Learn To STOP Curve Fitting!
Download this free guide on how to stop curve fitting. Following these four simple steps can improve your trading dramatically!
The fundamental idea behind predictive modeling is indicators may contain information that can be used to predict a forward looking variable, called a target. The task of a predictive model is to find and exploit any such information.
Date trend volatility day_return
19950214 0.251 1.572 0.144
19950215 0.101 1.778 0.055
19950216 -0.167 2.004 -0.013
Suppose we provide several years of this data to a model and ask it to learn how to predict day_return, the one day forward return, from two indicators, one called trend and the other volatility. In the lingo of machine-learning this process is called model training. Then, we may at a later date calculate from recent prices that trend=0.225 and volatility=1.244 as of that day. The trained model may then make a prediction that the target variable day_return will be 0.152. (These are all made-up numbers.) Based on this prediction that the market is about to rise substantially, we may choose to take a long position.
============
→ WHAT TO DO
1/ Answer these from the predictive modeling text.
(a) What is the forward-looking variable that a model tries to predict called?
(b) What values of trend and volatility are calculated from recent prices at a later date?
(c) What is the process of learning to predict day_return from the data called in machine-learning lingo?
2/ Decide whether each statement agrees with the predictive modeling text, answering yes or no and quoting the words that settle it.
(a) The trend value for 19950216 is negative.
(b) The model learns to predict day_return from three indicators.
(c) A prediction that the market will rise may lead to taking a long position.
============
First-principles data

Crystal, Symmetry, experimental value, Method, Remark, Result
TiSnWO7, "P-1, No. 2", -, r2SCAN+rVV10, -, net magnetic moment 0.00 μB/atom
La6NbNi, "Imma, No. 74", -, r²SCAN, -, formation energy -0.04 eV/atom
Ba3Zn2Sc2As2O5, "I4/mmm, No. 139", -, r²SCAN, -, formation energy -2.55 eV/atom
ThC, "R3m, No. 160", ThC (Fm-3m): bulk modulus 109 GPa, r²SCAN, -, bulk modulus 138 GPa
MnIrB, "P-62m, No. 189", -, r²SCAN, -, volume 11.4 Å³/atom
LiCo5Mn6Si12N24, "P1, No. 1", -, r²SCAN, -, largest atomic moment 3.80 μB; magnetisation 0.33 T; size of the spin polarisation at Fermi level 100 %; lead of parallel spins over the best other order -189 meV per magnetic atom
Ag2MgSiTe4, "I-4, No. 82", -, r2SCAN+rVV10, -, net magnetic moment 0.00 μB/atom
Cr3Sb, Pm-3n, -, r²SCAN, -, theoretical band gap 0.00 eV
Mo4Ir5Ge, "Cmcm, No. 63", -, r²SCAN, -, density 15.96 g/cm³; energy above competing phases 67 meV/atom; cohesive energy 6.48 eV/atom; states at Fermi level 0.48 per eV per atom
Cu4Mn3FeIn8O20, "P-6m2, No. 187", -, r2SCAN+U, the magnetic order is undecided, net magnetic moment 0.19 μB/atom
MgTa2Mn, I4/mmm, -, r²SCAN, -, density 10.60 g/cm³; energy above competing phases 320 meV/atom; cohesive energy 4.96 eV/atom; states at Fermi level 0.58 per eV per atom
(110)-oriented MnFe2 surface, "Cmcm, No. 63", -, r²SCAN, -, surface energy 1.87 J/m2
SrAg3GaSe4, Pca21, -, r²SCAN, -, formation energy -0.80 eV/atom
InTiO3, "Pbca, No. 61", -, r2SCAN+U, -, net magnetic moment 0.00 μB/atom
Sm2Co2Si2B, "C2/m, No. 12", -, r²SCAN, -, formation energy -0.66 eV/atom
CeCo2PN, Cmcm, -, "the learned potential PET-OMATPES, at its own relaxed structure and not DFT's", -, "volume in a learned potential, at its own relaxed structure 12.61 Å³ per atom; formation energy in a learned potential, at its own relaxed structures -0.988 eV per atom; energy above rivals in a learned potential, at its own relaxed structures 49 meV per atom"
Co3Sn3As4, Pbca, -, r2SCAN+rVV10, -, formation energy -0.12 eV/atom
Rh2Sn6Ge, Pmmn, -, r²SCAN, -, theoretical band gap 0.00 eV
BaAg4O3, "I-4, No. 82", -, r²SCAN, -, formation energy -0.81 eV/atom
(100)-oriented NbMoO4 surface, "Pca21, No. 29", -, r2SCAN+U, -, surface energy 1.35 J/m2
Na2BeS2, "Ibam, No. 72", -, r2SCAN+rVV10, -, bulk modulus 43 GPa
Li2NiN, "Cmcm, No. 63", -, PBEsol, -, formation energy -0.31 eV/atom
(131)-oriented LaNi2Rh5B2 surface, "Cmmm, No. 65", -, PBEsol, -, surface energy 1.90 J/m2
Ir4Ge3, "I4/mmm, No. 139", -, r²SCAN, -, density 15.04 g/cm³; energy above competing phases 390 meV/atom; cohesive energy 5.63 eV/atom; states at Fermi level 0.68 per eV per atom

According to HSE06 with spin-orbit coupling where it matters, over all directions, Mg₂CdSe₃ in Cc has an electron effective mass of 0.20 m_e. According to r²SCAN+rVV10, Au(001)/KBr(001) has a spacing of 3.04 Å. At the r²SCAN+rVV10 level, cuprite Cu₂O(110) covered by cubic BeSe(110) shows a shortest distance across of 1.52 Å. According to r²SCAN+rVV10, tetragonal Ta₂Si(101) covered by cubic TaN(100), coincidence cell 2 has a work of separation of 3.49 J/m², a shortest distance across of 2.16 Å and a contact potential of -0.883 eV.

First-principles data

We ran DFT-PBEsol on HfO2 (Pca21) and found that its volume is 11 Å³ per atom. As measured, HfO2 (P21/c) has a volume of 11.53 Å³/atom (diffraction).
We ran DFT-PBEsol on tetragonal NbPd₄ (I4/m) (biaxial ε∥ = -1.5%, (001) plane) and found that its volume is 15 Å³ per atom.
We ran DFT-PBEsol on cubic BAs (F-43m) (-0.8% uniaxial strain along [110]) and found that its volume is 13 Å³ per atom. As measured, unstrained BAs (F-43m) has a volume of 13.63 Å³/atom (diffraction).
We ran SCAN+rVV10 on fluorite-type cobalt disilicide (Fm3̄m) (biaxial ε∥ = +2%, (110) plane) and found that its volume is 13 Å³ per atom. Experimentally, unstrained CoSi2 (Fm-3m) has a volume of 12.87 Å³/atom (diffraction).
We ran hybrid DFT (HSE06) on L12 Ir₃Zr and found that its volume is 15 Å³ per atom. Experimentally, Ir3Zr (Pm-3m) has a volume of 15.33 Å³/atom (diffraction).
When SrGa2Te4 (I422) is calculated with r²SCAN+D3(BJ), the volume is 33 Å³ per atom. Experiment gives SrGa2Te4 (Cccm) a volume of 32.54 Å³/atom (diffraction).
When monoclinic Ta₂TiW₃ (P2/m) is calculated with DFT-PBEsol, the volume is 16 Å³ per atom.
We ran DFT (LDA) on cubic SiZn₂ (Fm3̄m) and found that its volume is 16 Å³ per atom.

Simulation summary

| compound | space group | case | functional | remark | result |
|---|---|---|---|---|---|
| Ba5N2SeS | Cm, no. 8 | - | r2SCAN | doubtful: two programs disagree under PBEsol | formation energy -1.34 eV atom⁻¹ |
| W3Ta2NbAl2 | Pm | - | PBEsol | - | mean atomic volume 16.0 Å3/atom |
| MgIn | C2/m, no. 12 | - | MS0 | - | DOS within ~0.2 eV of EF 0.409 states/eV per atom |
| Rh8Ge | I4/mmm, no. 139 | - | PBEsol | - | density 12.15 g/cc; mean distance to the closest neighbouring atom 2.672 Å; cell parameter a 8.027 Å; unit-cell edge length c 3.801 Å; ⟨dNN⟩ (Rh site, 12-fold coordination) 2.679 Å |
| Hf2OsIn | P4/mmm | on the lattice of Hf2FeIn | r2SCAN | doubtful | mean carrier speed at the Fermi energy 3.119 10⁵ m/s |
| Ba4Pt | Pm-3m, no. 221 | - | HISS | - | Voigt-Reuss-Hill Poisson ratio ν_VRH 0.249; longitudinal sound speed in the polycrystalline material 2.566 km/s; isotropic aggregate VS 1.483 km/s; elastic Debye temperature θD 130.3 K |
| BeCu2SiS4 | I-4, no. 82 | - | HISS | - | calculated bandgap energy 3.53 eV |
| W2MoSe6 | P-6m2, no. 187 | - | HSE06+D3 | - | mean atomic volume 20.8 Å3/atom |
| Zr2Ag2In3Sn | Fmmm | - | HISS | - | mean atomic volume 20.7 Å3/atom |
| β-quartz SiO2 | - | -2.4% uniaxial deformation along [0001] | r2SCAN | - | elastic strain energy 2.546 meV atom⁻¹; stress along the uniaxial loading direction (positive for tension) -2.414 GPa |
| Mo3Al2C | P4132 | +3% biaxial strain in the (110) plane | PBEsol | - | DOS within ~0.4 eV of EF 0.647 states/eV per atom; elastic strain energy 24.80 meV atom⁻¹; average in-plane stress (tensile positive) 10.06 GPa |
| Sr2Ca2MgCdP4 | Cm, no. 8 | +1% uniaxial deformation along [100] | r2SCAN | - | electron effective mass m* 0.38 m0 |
============
→ ANSWERS TO THIS EXERCISE
1/
(a) A target.
(b) Trend=0.225 and volatility=1.244.
(c) Model training.

2/
(a) Yes: "19950216 -0.167 2.004 -0.013"
(b) No: "from two indicators, one called trend and the other volatility"
(c) Yes: "Based on this prediction that the market is about to rise substantially, we may choose to take a long position."